Z: To the College, I’m no more than a walking, talking number used to justify their claiming of the magical buzzword “Diversity.” I’m supposed to feel like a valued member of this college community. I’m supposed to believe that my perspective, my voice, is indispensable in a classroom dominated by white students from privileged backgrounds. I’m supposed to believe that this is just as much my college as it is theirs. But when I look to the front of my classroom I only see white men. When I receive counseling I have to scour page after page for a counselor who can address the intersectionality of my identity. When I want to receive funding as the treasurer of a cultural organization, I have to talk about it in terms of how it can educate the white majority about my culture rather than the more important reason: how it can create an otherwise nonexistent safe space for the minority students on this campus. I’m not just a word on an admissions website; my experiences aren’t labels thrown around like a currency to determine which top-tier institution has the most well-rounded student body, only to be forgotten when I arrive here. If this place truly wanted to acknowledge me as no different from anybody else, they would ensure I was supported in every capacity, they would hire people who came from backgrounds like mine thereby deeming them worthy enough, qualified enough, to teach, to counsel, within their prestigious walls.

R&Z: This country will not pretend any longer to be America for all equally. That is clear. So whose America are we living in? That question will inspire films, art, future columns, and years of forced confrontations with our ugly realities. Those conversations will be difficult—impossible for some—but while we grapple with that, we must make progress on this campus.

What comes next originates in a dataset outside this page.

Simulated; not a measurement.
{"material": "amorphous SiO₂/largely crystalline HfO₂ with an oxide layer of 75% Ge and 25% Pm", "family": "dipole layers between amorphous silica and largely crystalline hafnia", "design": {"dopant": "Ge", "codopant": "Pm", "share": 25}, "added_cations_1e14_per_cm2": {"Ge": 5.44, "Pm": 1.81}, "method": "Learned potentials made this structure. NEP89 quenched the two films, and PET-MAD relaxed them, and then, with every mass set to 25 u, melted the middle of the stack at 5000 K, held it at 3200 K for 4.5 ps, cooled it to 1400 K in 9 ps and then to 100 K, and relaxed it. r²SCAN in our DFT code at 500 eV (PAW, Γ point, dipole correction) then relaxed it for up to 12 steps, towards 0.12 eV/Å. Atoms tagged 0 stayed where the potentials put them, and those tagged 2 moved as one body. The undoped stacks' and crystalline oxides' values were calculated beforehand in our DFT code, with the same PAW files. A threshold shift is the vacuum step of a blank, which is the same stack with a layer of HfO₂, less this stack's. The learned potential is poor for open 4f shells, so it melted La in place of Pm, and only the DFT relaxation tells the two apart. There Pm is trivalent, with its 4f electrons held in the core, so their levels are left out of the gap.", "check_against_measurements": "This method missed its check: for six elements, differences between mean shifts were 0.32 V off, where 0.25 was allowed and predicting no change gives 0.44. That supports a large change's direction, and not its size. The other quantities are unchecked. No measured shift was compared for Ge. No measured shift was compared for Pm.", "limits": "There is no silicon channel, gate metal or fixed charge, and the layer was put at the interface by hand. The potentials have no explicit long-range electrostatics. PET-MAD's energies favour large dipoles more than r²SCAN's do, so it probably exaggerates differences between layers. The slab's free faces can set its gap. The melt's height is fixed by an assumed volume for each oxide, which the added thickness mostly repeats.", "note": "This is one small glass. Its step scatters from glass to glass by 0.6 to 1.2 V, depending on the layer, so only the mean of many is a prediction. A state's shares are as our DFT code divides it among the atoms, and another division would give other shares.", "caution": "Some of these results are doubtful; see the notes after them.", "zero_of_the_shifts": "The blank only adds HfO₂ to HfO₂, which should shift nothing, yet its vacuum step lies 0.26 ± 0.05 V from that of the stack with no layer, for an unknown cause. So the zero of these shifts is unsure by about that much, and those from the blank were mostly more negative than the measured ones. This layer's mean shift is negative from the blank and positive from the stack with no layer, so the calculation doesn't show which way it moves a threshold.", "threshold_shift_of_all_cells_V": {"mean": -0.128, "standard_error": 0.075, "cells": 126, "mean_from_the_stack_with_no_layer": 0.147}, "r2SCAN": {"vacuum_step_hafnia_less_silica_eV": -1.387, "slab_gap_eV": 3.553, "highest_filled_state_shares": {"O": 0.96, "Si": 0.0, "Hf": 0.04, "Ge": 0.0, "Pm": 0.0}, "lowest_empty_state_shares": {"O": 0.59, "Si": 0.02, "Hf": 0.12, "Ge": 0.24, "Pm": 0.02}, "threshold_shift_V": 0.242, "largest_force_left_eV_per_angstrom": 0.076, "dopants": {"Ge": {"effective_coordination_number": 4.19, "oxygen_bond_angstrom": 1.773, "share_of_its_oxygens_on_Si": 0.24, "share_of_its_oxygens_on_Hf": 0.62}, "Pm": {"effective_coordination_number": 4.53, "oxygen_bond_angstrom": 2.336, "share_of_its_oxygens_on_Si": 0.55, "share_of_its_oxygens_on_Hf": 0.36}}, "Si_O_Si_bridges": 42, "oxygens_on_one_Si": 12, "O_O_bonds": 0}, "structure_from_the_learned_potentials": {"cell_angstrom": [10.5, 10.5, 29.0], "elements": "O O O O O O O O O Si O O Si Si O Si Si Si O O O O O O O Si O O O O O Si O O O O O O O O O O Si Si Si O Si O O O Si O O O Si Si O O Si Si Si O Si O Si Si O O Si O Si Si O Hf O O Hf Hf Hf O O Hf Hf O O O O Hf O O O O Hf Hf Hf Hf Hf O O O O Hf Hf O O O Hf O Hf O O O Hf Hf O O Hf O O Hf O Hf O O O Hf Hf O O O O O O Hf O O O O O O O O O O O Ge Ge Ge O O O O O Pm O O O O O O Pm O Ge O Ge O Ge", "tags": "01101110110101000101001000100111001000011100110111111101000100000100111121112212122111121122111111222112222212221121222222121221111122122212111111111111111111111111111", "positions_angstrom": [[2.528, 2.356, 7.666], [1.988, 7.29, 11.034], [9.295, 10.242, 10.7], [9.384, 2.866, 5.393], [2.467, 2.695, 11.998], [0.392, 4.142, 11.453], [10.106, 6.491, 11.993], [5.701, 1.542, 8.051], [4.098, 2.201, 10.032], [1.454, 8.051, 9.694], [9.777, 0.232, 5.662], [10.289, 7.966, 9.833], [1.121, 2.605, 8.44], [6.43, 1.354, 11.926], [4.651, 5.591, 5.123], [5.046, 5.304, 8.277], [5.757, 1.38, 6.438], [10.182, 9.639, 9.545], [10.267, 6.33, 7.478], [1.048, 2.076, 9.937], [6.161, 8.542, 7.78], [0.676, 4.146, 8.283], [5.365, 10.014, 14.738], [8.3, 8.687, 6.111], [2.06, 7.514, 8.264], [2.782, 2.344, 6.047], [2.328, 5.042, 17.852], [6.246, 7.569, 5.338], [6.214, 5.723, 7.246], [5.119, 7.357, 14.811], [1.352, 9.704, 9.586], [9.599, 5.078, 11.31], [2.756, 3.814, 5.359], [6.211, 10.37, 5.964], [6.665, 1.979, 10.446], [10.495, 1.789, 7.598], [9.468, 9.701, 8.117], [2.093, 6.323, 5.954], [4.251, 1.66, 5.825], [4.618, 8.92, 10.112], [3.419, 0.246, 11.604], [7.01, 7.837, 10.204], [6.706, 8.83, 6.284], [8.045, 3.649, 5.979], [4.541, 9.583, 11.585], [8.459, 3.812, 14.641], [3.29, 5.213, 5.942], [6.052, 4.414, 13.604], [8.313, 4.569, 12.142], [4.857, 6.604, 9.193], [3.714, 1.83, 11.55], [5.628, 4.036, 9.09], [6.056, 10.241, 11.828], [0.847, 8.522, 13.026], [1.117, 7.121, 6.992], [7.636, 4.793, 13.628], [1.428, 1.684, 5.398], [7.371, 4.934, 5.151], [9.78, 4.975, 8.245], [0.962, 2.635, 11.445], [6.162, 5.963, 5.64], [6.855, 2.518, 6.003], [9.676, 9.382, 6.546], [8.59, 4.231, 7.419], [10.389, 1.69, 5.966], [5.72, 7.993, 9.278], [3.717, 4.89, 7.472], [0.492, 8.458, 6.301], [4.382, 8.777, 14.488], [9.23, 5.242, 9.748], [5.545, 2.455, 9.361], [1.148, 7.019, 12.432], [3.614, 9.089, 23.877], [3.444, 3.333, 18.004], [0.47, 8.319, 15.977], [7.293, 4.169, 17.671], [1.865, 2.688, 23.447], [1.866, 7.937, 23.444], [9.362, 1.386, 13.866], [7.117, 6.648, 23.813], [0.045, 2.631, 15.331], [3.614, 5.273, 22.346], [5.365, 7.936, 23.445], [9.889, 4.473, 17.378], [7.045, 5.112, 20.184], [8.608, 9.76, 18.373], [2.094, 7.896, 18.263], [0.119, 0.023, 22.346], [2.397, 2.436, 16.535], [8.351, 1.133, 15.601], [0.113, 3.839, 23.87], [5.364, 9.403, 22.057], [1.894, 0.815, 19.665], [6.553, 2.962, 19.22], [5.531, 6.405, 19.786], [7.4, 8.336, 17.943], [8.777, 3.01, 16.576], [10.189, 1.647, 17.681], [0.116, 6.649, 23.813], [3.617, 1.399, 23.819], [1.866, 4.152, 22.055], [6.497, 0.545, 16.02], [5.391, 10.377, 19.435], [8.868, 9.407, 22.053], [1.868, 1.426, 21.865], [8.869, 6.678, 21.859], [8.865, 2.686, 23.44], [0.116, 9.09, 23.871], [8.938, 0.963, 19.298], [7.112, 3.837, 23.866], [5.362, 1.424, 21.859], [7.116, 1.397, 23.81], [9.029, 5.034, 19.073], [1.907, 6.234, 19.359], [5.365, 6.675, 21.861], [1.795, 0.026, 17.539], [5.364, 2.687, 23.44], [8.865, 4.156, 22.052], [8.871, 1.427, 21.857], [0.115, 5.272, 22.345], [1.868, 6.674, 21.861], [7.116, 0.021, 22.344], [7.062, 5.693, 15.806], [3.615, 3.84, 23.872], [2.186, 2.664, 19.337], [7.114, 5.272, 22.345], [3.615, 0.022, 22.35], [0.111, 0.213, 20.18], [7.043, 0.714, 20.157], [8.449, 6.807, 18.484], [5.634, 2.195, 15.461], [3.521, 10.309, 20.171], [1.868, 9.401, 22.053], [8.867, 7.939, 23.441], [8.59, 3.016, 19.573], [3.615, 6.647, 23.817], [0.116, 1.398, 23.816], [5.363, 4.154, 22.05], [3.64, 5.855, 20.208], [7.116, 9.088, 23.87], [5.786, 9.922, 17.566], [4.59, 4.44, 16.217], [5.666, 6.788, 17.768], [7.391, 1.737, 17.763], [7.651, 1.551, 12.903], [4.908, 3.525, 14.6], [0.207, 9.226, 14.485], [6.839, 7.201, 14.992], [6.101, 8.393, 19.647], [7.711, 6.532, 13.587], [4.122, 8.664, 12.869], [5.105, 4.44, 18.697], [3.28, 3.663, 14.17], [8.425, 8.452, 11.74], [4.851, 1.848, 18.753], [9.197, 9.794, 13.806], [0.074, 1.737, 12.388], [1.702, 6.076, 13.566], [5.042, 2.072, 12.497], [0.787, 0.341, 14.954], [1.626, 4.598, 15.272], [7.514, 8.525, 15.886], [0.953, 1.414, 16.42], [0.221, 5.436, 20.075], [1.934, 8.869, 16.84], [3.076, 8.836, 15.498], [5.936, 5.192, 17.07]]}, "structure_after_r2SCAN": {"cell_angstrom": [10.5, 10.5, 29.0], "elements": "O O O O O O O O O Si O O Si Si O Si Si Si O O O O O O O Si O O O O O Si O O O O O O O O O O Si Si Si O Si O O O Si O O O Si Si O O Si Si Si O Si O Si Si O O Si O Si Si O Hf O O Hf Hf Hf O O Hf Hf O O O O Hf O O O O Hf Hf Hf Hf Hf O O O O Hf Hf O O O Hf O Hf O O O Hf Hf O O Hf O O Hf O Hf O O O Hf Hf O O O O O O Hf O O O O O O O O O O O Ge Ge Ge O O O O O Pm O O O O O O Pm O Ge O Ge O Ge", "tags": "01101110110101000101001000100111001000011100110111111101000100000100111121112212122111121122111111222112222212221121222222121221111122122212111111111111111111111111111", "positions_angstrom": [[2.528, 2.356, 7.666], [2.025, 7.235, 11.014], [9.316, 10.213, 10.721], [9.384, 2.866, 5.393], [2.596, 2.774, 11.97], [0.459, 4.142, 11.443], [10.167, 6.505, 11.981], [5.701, 1.542, 8.051], [4.187, 2.178, 10.049], [1.467, 8.033, 9.704], [9.777, 0.232, 5.662], [10.292, 7.96, 9.844], [1.121, 2.605, 8.44], [6.56, 1.364, 11.892], [4.651, 5.591, 5.123], [5.046, 5.304, 8.277], [5.757, 1.38, 6.438], [10.192, 9.638, 9.545], [10.267, 6.33, 7.478], [1.112, 2.082, 9.936], [6.161, 8.542, 7.78], [0.676, 4.146, 8.283], [5.493, 10.064, 14.727], [8.3, 8.687, 6.111], [2.06, 7.514, 8.264], [2.782, 2.344, 6.047], [2.539, 5.033, 17.741], [6.246, 7.569, 5.338], [6.214, 5.723, 7.246], [5.28, 7.421, 14.82], [1.361, 9.686, 9.596], [9.669, 5.076, 11.308], [2.756, 3.814, 5.359], [6.211, 10.37, 5.964], [6.767, 1.996, 10.409], [10.495, 1.789, 7.598], [9.468, 9.701, 8.117], [2.093, 6.323, 5.954], [4.251, 1.66, 5.825], [4.678, 8.946, 10.123], [3.523, 0.279, 11.67], [7.046, 7.818, 10.208], [6.706, 8.83, 6.284], [8.045, 3.649, 5.979], [4.644, 9.61, 11.593], [8.613, 3.912, 14.65], [3.29, 5.213, 5.942], [6.188, 4.469, 13.613], [8.393, 4.6, 12.155], [4.869, 6.611, 9.193], [3.832, 1.86, 11.579], [5.653, 4.043, 9.081], [6.164, 10.257, 11.816], [1.069, 8.459, 13.058], [1.117, 7.121, 6.992], [7.76, 4.872, 13.65], [1.428, 1.684, 5.398], [7.371, 4.934, 5.151], [9.78, 4.975, 8.245], [1.089, 2.66, 11.437], [6.162, 5.963, 5.64], [6.855, 2.518, 6.003], [9.676, 9.382, 6.546], [8.59, 4.231, 7.419], [10.389, 1.69, 5.966], [5.753, 7.99, 9.285], [3.717, 4.89, 7.472], [0.492, 8.458, 6.301], [4.518, 8.822, 14.479], [9.263, 5.24, 9.758], [5.61, 2.461, 9.357], [1.234, 6.949, 12.443], [3.849, 9.128, 23.833], [3.687, 3.329, 17.928], [0.605, 8.302, 15.991], [7.508, 4.202, 17.6], [2.1, 2.727, 23.403], [2.1, 7.976, 23.401], [9.514, 1.269, 13.787], [7.352, 6.687, 23.77], [0.236, 2.617, 15.254], [3.849, 5.312, 22.302], [5.6, 7.975, 23.402], [10.123, 4.47, 17.319], [7.28, 5.152, 20.136], [8.846, 9.768, 18.347], [2.292, 7.883, 18.222], [0.354, 0.062, 22.302], [2.576, 2.418, 16.508], [8.522, 1.154, 15.527], [0.348, 3.878, 23.826], [5.599, 9.442, 22.013], [2.126, 0.876, 19.637], [6.769, 2.981, 19.155], [5.747, 6.413, 19.747], [7.628, 8.355, 17.912], [8.976, 3.025, 16.506], [10.378, 1.656, 17.617], [0.351, 6.688, 23.769], [3.851, 1.438, 23.775], [2.101, 4.192, 22.011], [6.679, 0.557, 15.999], [5.619, 10.372, 19.425], [9.102, 9.446, 22.009], [2.102, 1.465, 21.821], [9.103, 6.717, 21.815], [9.1, 2.725, 23.396], [0.351, 9.13, 23.827], [9.162, 0.982, 19.247], [7.347, 3.876, 23.822], [5.597, 1.463, 21.815], [7.351, 1.436, 23.766], [9.257, 5.051, 19.01], [2.133, 6.202, 19.271], [5.6, 6.714, 21.818], [1.966, 0.028, 17.512], [5.598, 2.726, 23.396], [9.099, 4.195, 22.008], [9.106, 1.466, 21.813], [0.35, 5.311, 22.301], [2.103, 6.714, 21.818], [7.35, 0.06, 22.3], [7.267, 5.799, 15.756], [3.85, 3.879, 23.829], [2.455, 2.718, 19.305], [7.349, 5.312, 22.301], [3.85, 0.061, 22.307], [0.345, 0.276, 20.14], [7.273, 0.721, 20.119], [8.698, 6.823, 18.401], [5.822, 2.216, 15.444], [3.741, 10.351, 20.132], [2.103, 9.44, 22.009], [9.101, 7.978, 23.398], [8.802, 3.04, 19.505], [3.85, 6.687, 23.773], [0.35, 1.437, 23.773], [5.598, 4.193, 22.007], [3.853, 5.858, 20.153], [7.351, 9.128, 23.826], [6.003, 9.941, 17.558], [4.811, 4.462, 16.186], [5.894, 6.814, 17.736], [7.606, 1.752, 17.709], [7.809, 1.547, 12.844], [5.067, 3.534, 14.581], [0.349, 9.16, 14.47], [7.0, 7.308, 14.957], [6.346, 8.401, 19.617], [7.832, 6.628, 13.532], [4.249, 8.676, 12.869], [5.327, 4.454, 18.658], [3.43, 3.649, 14.194], [8.545, 8.35, 11.658], [5.081, 1.856, 18.698], [9.347, 9.69, 13.722], [0.266, 1.712, 12.385], [1.694, 5.949, 13.573], [5.188, 2.103, 12.49], [0.908, 0.288, 14.922], [1.749, 4.5, 15.295], [7.685, 8.631, 15.85], [1.134, 1.393, 16.362], [0.448, 5.452, 20.02], [2.082, 8.873, 16.82], [3.205, 8.863, 15.468], [6.16, 5.232, 17.012]]}, "notes_on_the_results": {"known_limit": "Where our DFT code holds a lanthanide's 4f shell in the core, it uses pslibrary's PAW files with an added f projector. That projector was set by agreement with VASP, so a repeat in VASP isn't wholly independent. "}, "run_times": ["melt and quench of 2 cells with the learned potential PET-MAD, 64 runs (167 atoms): 2,065 to 4,726 s each on 4 vCPUs (AMD EPYC, Intel Xeon).", "r²SCAN relaxation in our DFT code, 127 runs (167 atoms): 105 to 1,175 s each on 16 vCPUs (AMD EPYC, Intel Xeon).", "HSE06 single point in our DFT code, 4 runs (167 atoms): 451 to 855 s each on 16 vCPUs (AMD EPYC)."]}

Harvard is no longer comprised only of the white elite, so we must think about why it’s still built to be for the white elite. If we must tear down certain pieces of this institution to rebuild it to better reflect the brown, black, and yellow bodies it currently crushes, then so be it. Even if we have questions about whose America we live in, we should not have questions about whose Harvard this is. We live in a borderland, on our fronteras, on the barbed wire, and in a painful liminal space. You, the reader, as you sit behind your screen or look down at our words in print, have heard what life is like on these borderlands. What will you do? Esto es nuestra realidad, ahora que harás?


Ruben E. Reyes, Jr. '19 and Zoe D. Ortiz '19 are Crimson editorial writers. Ruben lives in Leverett House and Zoe lives in Mather House. Their co-written column appears on alternate Tuesdays.